Could the data below be copied out in full, word for word?

• **Data shown**:
◆ ◆ ◆
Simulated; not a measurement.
{"formula": "Fe2Rh5Ir", "space_group": "I4/mmm", "property": "magnetic moments under pressure", "method": {"name": "r²SCAN, from cells of slightly less and more volume with the shape and atoms relaxed, at 0 K", "program": "dft", "known_error": "In our tests of r²SCAN on three strongly magnetic metals, the net moment's fall with pressure was within 12% of the measured one in two of them, but three times too small in YFe₂, and in 29 crystals whose d ln m/d ln V was 1 or more, another meta-GGA found no magnetic order in half, and typically differed by a factor of two in the rest."}, "notes": ["The values leave out spin–orbit coupling.", "The remaining notes are on the crystal's structure and ground state.", "r²SCAN puts the magnetic metals Cr, Fe and Co too low in energy beside many of their compounds, so one that has been made can seem unstable, most of all where that element is among its competing phases.", "r²SCAN can give a metal moments that are too large, or that the real one lacks, and can choose the wrong order."], "caution": "The crystal's structure or ground state is in some doubt; see the notes after the results.", "values": {"log_moment_slope_with_log_volume": 0.75, "hydrostatic_bulk_modulus_GPa": 254}, "structure": {"cell": {"a": 5.343, "c": 7.571}, "sites": [["Fe", "4c", 0, 0.5, 0], ["Rh", "2a", 0, 0, 0], ["Rh", "8f", 0.25, 0.25, 0.25], ["Ir", "2b", 0, 0, 0.5]], "relaxed_in": "r²SCAN", "starting_structure": "a calculated one from the Alexandria database"}, "ground_state": {"method": "r²SCAN", "program": "dft", "energy_above_hull_meV_per_atom": 32, "magnetic_order": "antiferromagnetic"}, "notes_on_the_results": {"notes": ["With 2% less and more volume (steps of 0.02 in ln V), and the shape and atoms relaxed, in the same magnetic order, the pressure changes by +5.32 and −4.83 GPa, which is a bulk modulus of 254 GPa. Each 1% of volume changes a by 0.34% and c by 0.32%.", "The integral of the spin density's size, which is 1.02 μB per atom, changes by −1.50% when squeezed and by +1.50% when stretched, so d ln m/d ln V is 0.75.", "The remaining notes are on the crystal's structure and ground state.", "In its magnetic order, a distortion shifts atoms by up to 0.01 Å, which is averaged out in the structure that is given."]}, "run_times": {"this_property": ["r²SCAN relaxation in a fixed cell, 8 runs (32 atoms, 210 k-points, spin-polarised): from 1.7 min (1 step) to 6.1 min (3 steps) on 16 vCPUs, summing to 22 min."]}}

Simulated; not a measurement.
{"formula": "La2Zn3Sn", "space_group": "Fmmm", "property": "Mössbauer parameters", "of": {"nucleus": "119Sn"}, "method": {"name": "r²SCAN", "program": "dft", "known_error": "In our tests its isomer shifts missed 27 measured ones by 0.12 mm/s on average, and its splittings were typically a quarter off, and too large for tin(II)."}, "notes": ["The parameters are for atoms at rest. Velocities are for the γ ray of 23.87 keV. The splitting has the sign of eQVzz, for the excited level's tabulated quadrupole moment Q of −132 mb (Stone, IAEA, INDC(NDS)-0833, 2021).", "The hyperfine field rests on the calculated magnetic order, leaves out its orbital and dipolar parts, and isn't given as a value. At Sb in Pd₂MnSb it was 15% too large (Phys. Rev. C 13, OSTI 7362589).", "The isomer shift is against CaSnO₃ or SnO₂, from the density at the nucleus by a straight line that is fitted to the measured shifts of 27 sites. How well it ranks similar crystals hasn't been tested.", "Spin–orbit coupling is left out, which can move the gradients at and beside Sn. In our tests it moved some heavy elements' by next to nothing, and Bi's in Bi₂Se₃ by over half.", "The gradients are those of the magnetic state, whose order, uneven filling of the orbitals or slight distortion can give a site a gradient or an asymmetry that the structure's symmetry forbids."], "caution": "The crystal's structure or ground state is in some doubt; see the notes after the results.", "structure": {"cell": {"a": 8.091, "b": 9.212, "c": 15.891}, "sites": [["La", "8f", 0.25, 0.25, 0.25], ["La", "8g", 0.2422, 0, 0], ["Zn", "8i", 0, 0, 0.1619], ["Zn", "16m", 0, 0.2442, 0.08], ["Sn", "8i", 0, 0, 0.3344]], "relaxed_in": "r²SCAN", "starting_structure": "a calculated one from the Alexandria database"}, "values": {"sites": {"Sn": {"isomer_shift_mm_per_s": 1.79, "quadrupole_splitting_mm_per_s": 0.28, "Vzz_1e21_V_per_m2": -3.32, "asymmetry": 0.25, "Vzz_axis": "along a", "contact_hyperfine_field_T": null}}}, "ground_state": {"method": "r²SCAN", "program": "dft", "energy_above_hull_meV_per_atom": 30, "magnetic_order": "ferromagnetic"}, "notes_on_the_results": {"notes": ["At Sn the calculation gives a contact hyperfine field of −5.4 T, counted as positive along the crystal's net spin moment.", "By Löwdin's projections, Sn's valence shell holds 1.46 s and 3.54 p electrons, of which the p orbital along the axis of Vzz holds 1.19 electrons, and the two across it 1.18 each on average. These counts move charge from anions to cations, so they compare only between sites with like neighbours, and to about 0.03 electron. In our tests an imbalance of under 0.2 electron followed the gradient poorly. In a few test crystals an s electron was worth about +3.6 mm/s of shift, and a p electron −0.4.", "The remaining notes are on the crystal's structure and ground state.", "DFT often gives a metal weak moments that the real one lacks, so this one's may not be real."]}, "run_times": {"this_property": ["r²SCAN single point with electric field gradients, 2 runs (12 atoms, spin-polarised): 43 s (288 k-points) and 1.9 min (720 k-points) on 16 vCPUs (AMD EPYC).", "r²SCAN single point (12 atoms, 288 k-points, spin-polarised): 55 s on 16 vCPUs (AMD EPYC).", "Together these used 56 vCPU-minutes."]}}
◆ ◆ ◆
• **Response area**:
Simulated; not a measurement.
{"formula": "Fe2Rh5Ir", "space_group": "I4/mmm", "property": "magnetic moments under pressure", "method": {"name": "r²SCAN, from cells of slightly less and more volume with the shape and atoms relaxed, at 0 K", "program": "dft", "known_error": "In our tests of r²SCAN on three strongly magnetic metals, the net moment's fall with pressure was within 12% of the measured one in two of them, but three times too small in YFe₂, and in 29 crystals whose d ln m/d ln V was 1 or more, another meta-GGA found no magnetic order in half, and typically differed by a factor of two in the rest."}, "notes": ["The values leave out spin–orbit coupling.", "The remaining notes are on the crystal's structure and ground state.", "r²SCAN puts the magnetic metals Cr, Fe and Co too low in energy beside many of their compounds, so one that has been made can seem unstable, most of all where that element is among its competing phases.", "r²SCAN can give a metal moments that are too large, or that the real one lacks, and can choose the wrong order."], "caution": "The crystal's structure or ground state is in some doubt; see the notes after the results.", "values": {"log_moment_slope_with_log_volume": 0.75, "hydrostatic_bulk_modulus_GPa": 254}, "structure": {"cell": {"a": 5.343, "c": 7.571}, "sites": [["Fe", "4c", 0, 0.5, 0], ["Rh", "2a", 0, 0, 0], ["Rh", "8f", 0.25, 0.25, 0.25], ["Ir", "2b", 0, 0, 0.5]], "relaxed_in": "r²SCAN", "starting_structure": "a calculated one from the Alexandria database"}, "ground_state": {"method": "r²SCAN", "program": "dft", "energy_above_hull_meV_per_atom": 32, "magnetic_order": "antiferromagnetic"}, "notes_on_the_results": {"notes": ["With 2% less and more volume (steps of 0.02 in ln V), and the shape and atoms relaxed, in the same magnetic order, the pressure changes by +5.32 and −4.83 GPa, which is a bulk modulus of 254 GPa. Each 1% of volume changes a by 0.34% and c by 0.32%.", "The integral of the spin density's size, which is 1.02 μB per atom, changes by −1.50% when squeezed and by +1.50% when stretched, so d ln m/d ln V is 0.75.", "The remaining notes are on the crystal's structure and ground state.", "In its magnetic order, a distortion shifts atoms by up to 0.01 Å, which is averaged out in the structure that is given."]}, "run_times": {"this_property": ["r²SCAN relaxation in a fixed cell, 8 runs (32 atoms, 210 k-points, spin-polarised): from 1.7 min (1 step) to 6.1 min (3 steps) on 16 vCPUs, summing to 22 min."]}}

Simulated; not a measurement.
{"formula": "La2Zn3Sn", "space_group": "Fmmm", "property": "Mössbauer parameters", "of": {"nucleus": "119Sn"}, "method": {"name": "r²SCAN", "program": "dft", "known_error": "In our tests its isomer shifts missed 27 measured ones by 0.12 mm/s on average, and its splittings were typically a quarter off, and too large for tin(II)."}, "notes": ["The parameters are for atoms at rest. Velocities are for the γ ray of 23.87 keV. The splitting has the sign of eQVzz, for the excited level's tabulated quadrupole moment Q of −132 mb (Stone, IAEA, INDC(NDS)-0833, 2021).", "The hyperfine field rests on the calculated magnetic order, leaves out its orbital and dipolar parts, and isn't given as a value. At Sb in Pd₂MnSb it was 15% too large (Phys. Rev. C 13, OSTI 7362589).", "The isomer shift is against CaSnO₃ or SnO₂, from the density at the nucleus by a straight line that is fitted to the measured shifts of 27 sites. How well it ranks similar crystals hasn't been tested.", "Spin–orbit coupling is left out, which can move the gradients at and beside Sn. In our tests it moved some heavy elements' by next to nothing, and Bi's in Bi₂Se₃ by over half.", "The gradients are those of the magnetic state, whose order, uneven filling of the orbitals or slight distortion can give a site a gradient or an asymmetry that the structure's symmetry forbids."], "caution": "The crystal's structure or ground state is in some doubt; see the notes after the results.", "structure": {"cell": {"a": 8.091, "b": 9.212, "c": 15.891}, "sites": [["La", "8f", 0.25, 0.25, 0.25], ["La", "8g", 0.2422, 0, 0], ["Zn", "8i", 0, 0, 0.1619], ["Zn", "16m", 0, 0.2442, 0.08], ["Sn", "8i", 0, 0, 0.3344]], "relaxed_in": "r²SCAN", "starting_structure": "a calculated one from the Alexandria database"}, "values": {"sites": {"Sn": {"isomer_shift_mm_per_s": 1.79, "quadrupole_splitting_mm_per_s": 0.28, "Vzz_1e21_V_per_m2": -3.32, "asymmetry": 0.25, "Vzz_axis": "along a", "contact_hyperfine_field_T": null}}}, "ground_state": {"method": "r²SCAN", "program": "dft", "energy_above_hull_meV_per_atom": 30, "magnetic_order": "ferromagnetic"}, "notes_on_the_results": {"notes": ["At Sn the calculation gives a contact hyperfine field of −5.4 T, counted as positive along the crystal's net spin moment.", "By Löwdin's projections, Sn's valence shell holds 1.46 s and 3.54 p electrons, of which the p orbital along the axis of Vzz holds 1.19 electrons, and the two across it 1.18 each on average. These counts move charge from anions to cations, so they compare only between sites with like neighbours, and to about 0.03 electron. In our tests an imbalance of under 0.2 electron followed the gradient poorly. In a few test crystals an s electron was worth about +3.6 mm/s of shift, and a p electron −0.4.", "The remaining notes are on the crystal's structure and ground state.", "DFT often gives a metal weak moments that the real one lacks, so this one's may not be real."]}, "run_times": {"this_property": ["r²SCAN single point with electric field gradients, 2 runs (12 atoms, spin-polarised): 43 s (288 k-points) and 1.9 min (720 k-points) on 16 vCPUs (AMD EPYC).", "r²SCAN single point (12 atoms, 288 k-points, spin-polarised): 55 s on 16 vCPUs (AMD EPYC).", "Together these used 56 vCPU-minutes."]}}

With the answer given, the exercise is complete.